From the modeling phase, I though that was interesting to put our model in production and analyse how this will perform with new unseen data.

Beside that, the process to develop an API and serve a machine learning model is a very important skill for a Data Scientist, this way the Fraud Detection Challenge is a great opportunity to train this end to end workflow.

To better show you, how the API was developed, I separate the information into some topics:

  • Stack
  • Infrastructure schema
  • How to use
  • Technical Debits

If you want to look at the code of the API, you can access this repository.

Stack

stack

Flask, Celery, redis, Pytest, Docker, Postgres and Heroku

Infrastructure schema

sequenceDiagram Note left of User: /api/v1/training User->>Flask: Send model to training Flask -->> User: Return the id of the training model Flask->>Postgres: Send model registration Celery (worker)-->>Postgres: Get the model to train Celery (worker)-->>Postgres: Update trained model Note left of User: /api/v1/training/{model_id} User ->> Flask: Get the model training status Flask ->> Postgres: Get the model training status Flask -->> User: Return the status of the model training Note left of User: /api/v1/model/predict User ->> Flask: Predict if is fraud or not Flask ->> Postgres: Register the prediction log Flask -->> User: Fraud prediction Note left of User: /api/v1/model/healthy User ->> Flask: Check current model metrics Flask ->> Postgres: Filter models by enabled=True Flask -->> User: Return 6 different metrics of healthy of the model Note left of User: /api/v1/status User ->> Flask: Check the status of the app Flask -->> User: Return if the API is working

How to use

The API is deployed on Heroku and as I put a Swagger interface is possible to you to interact with the API directly from the browser, just access this link.

The interface that you'll probably see is:

swagger

You'll see different routes of POST and GET. On all the POSTs you need to send some information regarding to that endpoint.

To use the endpoints you'll need to click on Try it on, and put the information needed. After that, you need to click on POST or GET, depending on the endpoint you choose.

On the following image, you're seeing the Training (POST) endpoint.

swagger-example

Let's see about all the routes of this API.

Routes

Status

This route is just a GET, and will return the status of the API, like:

/* return json */

{ 
  "status": "success", 
  "message": "pong!"
} 

Training

On the POST route of training, you'll need to send a public link with your csv to train the model. This route will return to you the ID of processing, and you'll use this id to check the status of the training.

/* payload json */
{
  "dataset": "string"
}

/* return json */
{
    "id": int
}

On the GET route of training, you need to pass the id of processing within tha endpoint url.
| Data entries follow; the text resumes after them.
Simulation summary

DFT-LDA predicts that a Re dopant on a Mo site (ReMo) in ordered Mo$_{0.5}$W$_{0.5}$S$_{2}$ (P$\bar{6}$m2, hexagonal) (under -1% of biaxial strain in the (0001) plane, 1 in 4) (remark: doubtful) has a net spin moment of the cell of 0.004 μB and a largest spin moment on one atom of 0.002 μB. DFT (PBE) gives SnPbSi$_{2}$Ge$_{4}$ (Cm, monoclinic) a density of 5.310 g/cm³, a mean distance to the nearest neighbour of 2.500 Å, a lattice constant a of 13.90 Å, a lattice constant b of 4.182 Å, a lattice constant c of 7.342 Å and a β of the conventional cell of 99.63 °. MACE-MPA-0 (machine-learned potential) predicts that the wurtzite boron nitride(11$\bar{2}$0) surface (3.8 Å film) has a surface energy of 2.4 J/m2. DFT (r2SCAN) predicts that the CoPtCu(11$\bar{2}$0) surface (P3m1, trigonal) (6.6 Å film) has a work function of 4.7 eV. SevenNet-0 (machine-learned potential) predicts that TiTaW$_{2}$ (P$\bar{3}$m1, trigonal) has an energy of formation of -0.2 eV/atom. r²SCANh predicts that W$_{4}$S$_{3}$Se$_{3}$Te$_{2}$ (P3m1, trigonal) has a theoretical widest gap near the Fermi level of 0.931 eV and a theoretical gap between filled and empty levels of 0.931 eV. PET-MAD-S 1.6 (machine-learned potential) gives GaB$_{2}$Al$_{3}$N$_{6}$ (P31m, trigonal) a volume of 9 Å³/atom. DFT (PBEsol) predicts that mercury on the gallium site in Al2GaInN4 (No. 6) (1 of 4 replaced) has a substitution energy of 4.5 eV. DFT (r2SCAN) gives the neutral Sn vacancy (VSn) (next to 1 Ge and 3 Sn) in ordered Sn$_{0.5}$Ge$_{0.25}$Si$_{0.25}$ (P3m1, trigonal) (32-atom cell) a mean outward shift of the defect site's first shell of neighbours of -0.541 Å and a largest shift of a host atom of 0.586 Å. DFT (PBE) predicts that the indium monotelluride(101) surface (I4/mcm, tetragonal) (5.4 Å film) (remark: doubtful: it includes the strain energy of another functional's geometry) has a surface energy of 0.1 J/m2. PW91 gives a Hg dopant on an In site (HgIn) (site 1 of 2) in In$_{2}$Ga$_{2}$Se$_{3}$Te (P3m1, trigonal) (1 in 8) a theoretical widest gap near the Fermi level of 0.233 eV and a theoretical gap between filled and empty levels of 0.000 eV. DFT (PBEsol) predicts that Ca$_{2}$Si$_{2}$As$_{2}$PBr$_{3}$ (Cm, monoclinic) has a mean distance from As to its nearest neighbour of 2.395 Å and a mean distance from P to its nearest neighbour of 2.181 Å. PBE+D3(BJ) gives a sheet of CaH2O2 (P-3m1) (1 layer) an ionization energy of 4.9 eV. When MoO3 (Pnma) is measured, the electron affinity is 6.4 eV. DFT (r2SCAN) predicts that a free-standing 2D crystal of molybdic oxide-II (P2$_{1}$/m, monoclinic) (1 layer) has an electron affinity of 6.9 eV. DFT (PBE) predicts that OsAgS$_{3}$ (R3c, rhombohedral) has a density of states within about 0.4 eV of the Fermi level of 0.713 states/eV per atom. DFT-LDA gives a free-standing 2D crystal of Sb$_{2}$SeTe$_{2}$ (R3m, rhombohedral) (2 layers) (remark: doubtful) an ionization energy of 4.7 eV. As measured, LaCuOSe (P4/nmm) has a volume of 18.19 Å³/atom (diffraction). MACE-MPA-0 (machine-learned potential) gives LaCuOSe (P4/nmm) a volume of 18 Å³/atom. r²SCAN+SOC predicts that a substitutional Sb impurity at the Nb site (Sb_Nb) (next to 2 C and 4 N) in Nb2WCN2 (Amm2, orthorhombic) (1 of 10 replaced) has a density of states within about 0.4 eV of the Fermi level of 0.118 states/eV per atom. DFT (r2SCAN) gives the face-centered cubic platinum(110) surface (5.6 Å film) a density of states within about 0.2 eV of the Fermi level of 1.813 states/eV per atom. SevenNet-0 (machine-learned potential) predicts that Ti$_{2}$TaPd$_{3}$SiGe$_{2}$ (Pm, monoclinic) has a shear modulus (Hill average) of 29.55 GPa, a Young's modulus (Hill average) of 83.15 GPa, a highest zone-centre vibration of the computed cell of 339.2 cm⁻¹, an energy of mixing from Ti2TaPd3Ge3 and Ti2TaPd3Si3 in the Amm2 structure of 2.376 meV/atom, a Poisson's ratio (Hill average) of 0.407 and a longitudinal speed of sound in a polycrystal of 4.569 km/s. rSCAN gives GeSi$_{4}$C (Cm, monoclinic) a density of states within about 0.2 eV of the Fermi level of 0.050 states/eV per atom. DFT (PBE) predicts that the neutral O vacancy (VO) (site 2 of 2) in MgC$_{4}$H$_{4}$O$_{4}$ (C2, monoclinic) (26-atom cell) has a theoretical widest gap near the Fermi level of 2.584 eV and a theoretical gap between filled and empty levels of 2.584 eV. In experiments on bulk PbI2 (P-3m1), the band gap is 2.5 eV. DFT (PBE) predicts that the lead diiodide(001) surface (P4$_{2}$/mnm, tetragonal) (9.5 Å film) has a theoretical smallest direct gap of 2.223 eV. DFT (r2SCAN) gives Ba2ZrSnO6 (P4/mmm) (remark: doubtful: it includes the strain energy of another functional's geometry) an energy of formation of -3.1 eV/atom. LAK predicts that Al5In3Ga2As10 (Pm) has a mean electron mass of 0.10 m_e. DFT (PBE) gives the Cs$_{3}$HBr$_{2}$(11$\bar{2}$0) surface (P$\bar{6}$m2, hexagonal) (7.3 Å film) an ionization energy of 3.5 eV. DFT (r2SCAN) gives the La$_{2}$Ni$_{2}$In(100) surface (P4/mbm, tetragonal) (7.5 Å film) a work function of 2.6 eV. PET-MAD-S 1.6 (machine-learned potential) predicts that the nickel disilicide(111) surface (Fm$\bar{3}$m, cubic) (15.6 Å film) has a surface energy of 1.3 J/m2. DFT (PBEsol) gives a Bi dopant on a Ti site (BiTi) in Ba$_{2}$TiSnO$_{6}$ (Amm2, orthorhombic) (1 in 4) a substitution energy of 7.2 eV. DFT (PBE) gives a Hg dopant on an In site (HgIn) in ordered Sc$_{0.75}$In$_{0.25}$N (I4/mmm, tetragonal) (1 in 4) (remark: doubtful) a net spin moment of the cell of 0.202 μB and a largest spin moment on one atom of 0.033 μB. DFT (PBEsol) predicts that the wurtzite-derived zinc silicon nitride(010) surface (12.5 Å film) has a theoretical smallest direct gap of 2.784 eV. DFT (r2SCAN) predicts that the Mg$_{2}$ZnSi$_{2}$(001) surface (P2/c, monoclinic) (13.3 Å film) has a density of states within about 0.2 eV of the Fermi level of 0.114 states/eV per atom.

r2SCAN meta-GGA gives Sc3SiSe2 (space group C2/m, no. 12) a formation enthalpy of -1.5 eV/atom.
r2SCAN meta-GGA predicts that KNO2 (space group P2_1/c, no. 14) has a magnetization M of 0.0 Bohr magnetons per atom.
r2SCAN meta-GGA gives Li2SrZn2Si2 (space group R-3m) a magnetization M of 0.0 Bohr magnetons per atom.
r2SCAN with the coupling to phonons gives CaY2Pd3Al3 intermetallic (space group Amm2, no. 38) an electronic heat capacity coefficient γel (r2SCAN functional) of 17.98 mJ/(mol K²).
HSE06 hybrid DFT predicts that BiAgP2Se6 (space group R-3, no. 148) (carriers: electrons) has a minimum eigenvalue of the electron effective mass tensor at the HSE06 level of 0.81 m0, a me* (HSE06, heaviest direction) of 9.42 m0, an assured conduction-band density of states effective mass at the HSE06 level of 0.61 m0, an electron complexity factor (HSE06) of 2.8, an assured electron complexity factor (HSE06) of 1 and a smallest HSE06-calculated vertical energy difference between the electron band and the next band near the CB edge of 0.14 eV.
r2SCAN meta-GGA predicts that the (112) surface of Ba4LaO5 (space group I4/m) has a surface energy σ of 0.5 J/m².
r2SCAN meta-GGA predicts that Mg3Au2In intermetallic (space group Pmc2_1, no. 26) has a cell volume per atom of 20 Å3/atom.
HSE06+D3 predicts that lithium tungsten nitride (Li6WN4) (space group P4_2/nmc, no. 137) has a formation enthalpy of -0.9 eV/atom.
HSE06 hybrid DFT gives calcium gallium oxide (CaGa10O16) (space group R3m, no. 160) a calculated electronic band gap of 3.8 eV.
DFT (PBEsol) predicts that bismuth aluminum oxide (Bi2Al4O9) (space group Pbam, no. 55) (temperature: 300) has a PBEsol phonon thermal conductivity in the c direction at 300 K from the Boltzmann transport equation of 6.66 W/(m·K).
r2SCAN meta-GGA predicts that the (20-21) face of Pd2InGa intermetallic (space group P6_3/mmc, no. 194) has a surface energy σ of 1.3 J/m².
r2SCAN+U gives Li2Cr3SbO8 (space group P63mc) a magnetization M of 0.0 Bohr magnetons per atom.
r2SCAN meta-GGA predicts that Sr3Ga2As4 (space group C2/c) has a lattice thermal conductivity along the most conductive direction at 300 K (r2SCAN) of 1.70 W/(m·K).
r2SCAN meta-GGA gives Ba3OTe2 (space group P4/nmm, no. 129) a cell volume per atom of 36 Å3/atom.
r2SCAN meta-GGA gives delafossite CuInO2 (space group R-3m) a phonon thermal conductivity κph in the direction where it is highest, from the Boltzmann equation with r2SCAN at 300 K of 37.31 W/(m·K).
HSE06 hybrid DFT predicts that rubidium platinum selenide (RbPt2Se3) (space group R-3m, no. 166) has a phonon thermal conductivity in the direction of highest conductivity at 300 K from HSE06 Boltzmann transport calculations of 2.99 W/(m·K).
AMSET without the carriers' screening of phonons (r2SCAN's bands fitted to HSE06's, with spin-orbit coupling) gives Cu3VTe4 (space group P-43m) a POP share of the total hole scattering rate at 600 K (pure crystal) of 91 %, a p-type power factor anisotropy at 600 K (AMSET, best-axis peak over worst-axis value at the same doping) of 1.0, a p-type PF_max (AMSET, best axis, 600 K) of 36.4 μW/(cm K²), a p-type conductivity at p = 10¹⁹ cm⁻³ and 600 K (AMSET) of 129 S/cm and a hole mobility at p = 10¹⁹ cm⁻³ and 600 K (AMSET) of 81 cm²/Vs.
HSE06 with spin-orbit coupling predicts that sodium gallium telluride (NaGaTe2) (space group I-42d, no. 122) has a calculated electronic band gap of 2.1 eV.
r2SCAN+rVV10 gives niobium palladium telluride (Nb2PdTe6) (space group C2/m, no. 12) a degree of current spin polarization (negative when minority-spin dominated) of 0.00 %, a Fermi velocity (RMS average) of 4.00 10⁵ m/s, a minimum plasma energy ħω_p over all directions of 0.70 eV, an electron mean free path–resistivity product λρ_0 of 56.7 10⁻¹⁶ Ω m², a ρλ figure of merit along the optimum axis of 27.3 10⁻¹⁶ Ω m² and a ρλ along the worst axis of 290.2 10⁻¹⁶ Ω m².
strained cells' levels (r2SCAN, without spin-orbit coupling) gives Ca3Sn2O7 (space group Cmc21) a deformation potential E_def of the valence band of 2.4 eV.
r2SCAN+rVV10 gives the (10-12) face of thallium scandium molybdenum oxide (TlScMo2O8) (space group P-3m1, no. 164) a surface energy σ of 0.4 J/m².
HSEsol gives AlZnPSe (space group R3m, no. 160) a calculated direct gap Eg^dir of 3.07 eV, a calculated Eg (with SOC) of 2.70 eV, a D_calc of 3.97 g/cm3 and a decomposition energy (negative if stable) of 13 meV/atom.
HSE06 hybrid DFT gives Tl2Cd2TeO6 (space group C2/m) a cell volume per atom of 17 Å3/atom.
r2SCAN meta-GGA predicts that CsCl-type AlDy (remark: 4f moments left out) has a magnetization M of 0.0 Bohr magnetons per atom.
r2SCAN meta-GGA gives tin vanadium oxide (SnVO4) (space group I4_1md, no. 109) a K0 of 206 GPa.
r2SCANh predicts that BaSrFe4O8 (space group P-31m) has a magnetization M of 0.0 Bohr magnetons per atom.
r2SCAN meta-GGA gives the (22-1) face of zinc beryllium telluride (ZnBe2Te3) (space group Cc, no. 9) a surface energy σ of 0.5 J/m².
r2SCAN+rVV10 predicts that the (103) face of Ta5W3 intermetallic (space group P4/mmm, no. 123) has a workfunction of 4.6 eV.
r2SCAN+rVV10 predicts that the Y6CN2 (10-1) surface (space group C2/m, no. 12) has a workfunction of 3.0 eV.
r2SCAN meta-GGA predicts that the (150) face of titanium gallium carbide (Ti3GaC) (space group Cmcm, no. 63) has a surface energy σ of 2.2 J/m².
r2SCAN meta-GGA gives KSmO2 (space group R-3m) (remark: 4f moments left out) a magnetization M of 0.0 Bohr magnetons per atom.
r2SCAN meta-GGA gives cadmium neptunium oxide (CdNpO4) (space group C2/m, no. 12) a formation enthalpy of -2.4 eV/atom.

After that, you receive the status of this process: pending, processing, processed, error.

Predict

This route is responsible to apply our model on new data provided by the user. For now, we're accepting just single predictions, latter we'll accept batch predictions too.
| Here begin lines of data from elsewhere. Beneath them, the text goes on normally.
{"formula": "Mg2Cd2S3Te", "sg": "R3m", "case": "Bi replacing Te (Bi(Te)), 1 in 4", "xc": "r2SCAN+D3(BJ)", "remark": "doubtful: the moment doesn't fit the electron count, so bands are partly filled on this k-mesh", "net spin moment of the cell [μB]": 0.778, "largest spin moment on one atom [μB]": 0.261}
{"formula": "chalcopyrite ZnSiAs2", "sg": "I-42d", "case": "Mn substituting for Zn, 1 in 10", "xc": "HSE", "calculated widest gap near the Fermi level [eV]": 1.671, "calculated gap between filled and empty levels [eV]": 1.671, "net spin moment of the cell [μB]": 5, "largest spin moment on one atom [μB]": 4.451, "lab value": "undoped ZnSiAs2 (I-42d): band gap = 1.7 eV"}
{"formula": "Sr2ZnO2I2", "sg": "I4/mmm", "case": "isolated sheet, 3 layers", "xc": "HISS+SOC", "mean electron mass [m_e]": 0.38}
{"formula": "La2ZnPtO6", "sg": "C2/m", "xc": "r²SCAN", "lattice constant a [Å]": 9.776, "lattice constant b [Å]": 5.549, "lattice constant c [Å]": 5.687}
{"formula": "Ta4CoP", "sg": "P4/mcc", "case": "As replacing P (As(P)), 1 in 4", "xc": "HSE", "density of states within about 0.4 eV of the Fermi level [states/eV per atom]": 0.416}
{"formula": "tin sesquisulfide (Sn2S3)", "case": "neutral Sn vacancy (V(Sn)) (6-fold site) in a sheet, 30-atom cell", "xc": "HISS", "remark": "doubtful", "ionization energy [eV]": 6.68}
{"formula": "LiCd2InTe4", "sg": "I-42m", "xc": "r²SCAN", "lattice constant a [Å]": 6.556, "lattice constant c [Å]": 12.79}
{"formula": "Ta3Ga2N", "sg": "P4132", "xc": "HSE03", "density of states within about 0.4 eV of the Fermi level [states/eV per atom]": 0.340}
{"formula": "CoNi2Sn4", "sg": "R-3m", "case": "Al replacing Ni (Al(Ni)), 25% Al", "xc": "HSE", "density of states within about 0.4 eV of the Fermi level [states/eV per atom]": 0.370}
{"formula": "SrAl3Si", "sg": "I4mm", "case": "Zn replacing Si (Zn(Si)), 1 in 5", "xc": "GGA-PBEsol", "substitution energy [eV]": -0.26}
{"formula": "HfPdCuGa", "sg": "F-43m", "case": "(110) surface, 4.4 Å film", "xc": "r2SCAN+SOC", "density of states within about 0.2 eV of the Fermi level [states/eV per atom]": 0.588}
{"formula": "HfTe", "sg": "P4/nmm", "case": "isolated sheet, 2 layers", "xc": "rVV10", "work function [eV]": 3.57}
{"formula": "CaFeCoC2", "sg": "I-4m2", "case": "(100) surface, 8.5 Å film", "xc": "r2SCAN+rVV10", "calculated band gap [eV]": 0.00}
{"formula": "CaPdNi3B", "sg": "P6/mmm", "xc": "r²SCAN", "density of states within about 0.4 eV of the Fermi level [states/eV per atom]": 0.547}
{"formula": "FeCoNi10", "sg": "C2/m", "xc": "SOGGA", "density of states within about 0.4 eV of the Fermi level [states/eV per atom]": 1.218, "spin polarisation near the Fermi level [%]": -65.82, "largest spin moment on one atom [μB]": 2.812}
{"formula": "cubic tin telluride", "case": "Tl replacing Sn (Tl(Sn)), 1 in 16", "xc": "GGA-PBEsol", "lattice constant a [Å]": 6.284, "mean distance from the doped site to its 6 nearest neighbours [Å]": 3.204, "change in volume per atom [%]": -0.299}
{"formula": "BaMgS2", "sg": "Pnma", "case": "(001) surface, 20.7 Å film", "xc": "HISS", "calculated band gap [eV]": 3.57}
{"formula": "In3AsSb2(010)", "sg": "Cmc21", "case": "9.3 Å film", "xc": "OFR2", "work function [eV]": 4.24}
{"formula": "HfTiMnRh", "case": "thin (110)-oriented layer, about 9 Å thick, with Co for the outermost Mn", "xc": "HSE", "work function [eV]": 4.28}
{"formula": "potassium niobate (KNbO3)", "sg": "Pm", "case": "Zr replacing K (Zr(K)), 1 in 6", "xc": "r²SCAN", "remark": "doubtful: it includes the strain energy of another functional's geometry", "substitution energy [eV]": 0.18}
{"formula": "SrB4O7", "sg": "Pmn21", "case": "Ge substituting for B (site 2 of 2), 1 in 16", "xc": "r2SCAN-L", "net spin moment of the cell [μB]": 1, "largest spin moment on one atom [μB]": 0.322}
{"formula": "Ni2CuSn4(0001)", "sg": "R-3m", "case": "8.6 Å film", "xc": "PBEsol+DMFT", "largest lasting moment of a d shell in the paramagnet [μB]": 0.073, "largest instantaneous moment of a d shell [μB]": 0.969, "mass enhancement of the quasiparticles": 1.131}
{"formula": "MoIr(110)", "sg": "P4/mmm", "case": "9.7 Å film", "xc": "DFT-LDA", "density of states within about 0.2 eV of the Fermi level [states/eV per atom]": 1.014}
{"formula": "LaHS2(100)", "sg": "P21/m", "case": "15.6 Å film", "xc": "HSEsol", "electron affinity [eV]": 2.72}
{"formula": "La2IrAg(11-20)", "sg": "R-3m", "case": "12.6 Å film", "xc": "GGA-PBEsol", "surface energy [J/m2]": 1.00}
{"formula": "K2NaInAs2", "sg": "C2/c", "xc": "HSEsol", "calculated widest gap near the Fermi level [eV]": 1.277, "calculated gap between filled and empty levels [eV]": 1.277}
{"formula": "K2OsRuO6", "sg": "R-3m", "xc": "GGA-PBEsol", "remark": "doubtful", "energy of formation [eV/atom]": -1.31}
{"formula": "MoTaAs3", "sg": "C2/m", "xc": "MACE-MPA-0 (machine-learned potential)", "bulk modulus [GPa]": 130}
{"formula": "zinc telluride (ZnTe)", "sg": "P6422", "case": "W replacing Zn (W(Zn)), 1 in 12", "xc": "PET-OMat-S (machine-learned potential)", "substitution energy [eV]": 4.28}
{"formula": "MgSc3Pt2", "sg": "Pmc21", "case": "neutral Mg-on-Pt antisite (next to 4 Mg and 5 Sc), 24-atom cell, from the pure elements", "xc": "HSE", "remark": "doubtful: it includes the strain energy of another functional's geometry", "defect formation energy [eV]": 3.62}
{"formula": "In6AsSb5", "sg": "P4mm", "xc": "r²SCAN", "remark": "doubtful", "density of states within about 0.4 eV of the Fermi level [states/eV per atom]": 0.276}
{"formula": "Pd14BiPbAs4", "sg": "Cmmm", "xc": "GGA-PBEsol", "energy of formation [eV/atom]": -0.34}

The format that this endpoint needs to receive is:

/* payload json */
{
  "day_of_month": int,
  "type": "string",
  "amount_log": float,
  "amount_dest": float
}

Model Healthy

As we'll be using this API to re-training our model across the months, the model can be replaced if we find a better metric. So, is important that we have a healthy check, to see which model is in production.

The return from this endpoint, is:

{
  "modelname": "model_name",
  "accuracy": float,
  "recall": float,
  "f1": float,
  "enabled": bool
}

Technical Debits

  • Training route is not working properly.
  • The API doesn't have a Authentication or Authorization.
  • I'm not validating input and outputs.
  • Just a very small portion of the code have tests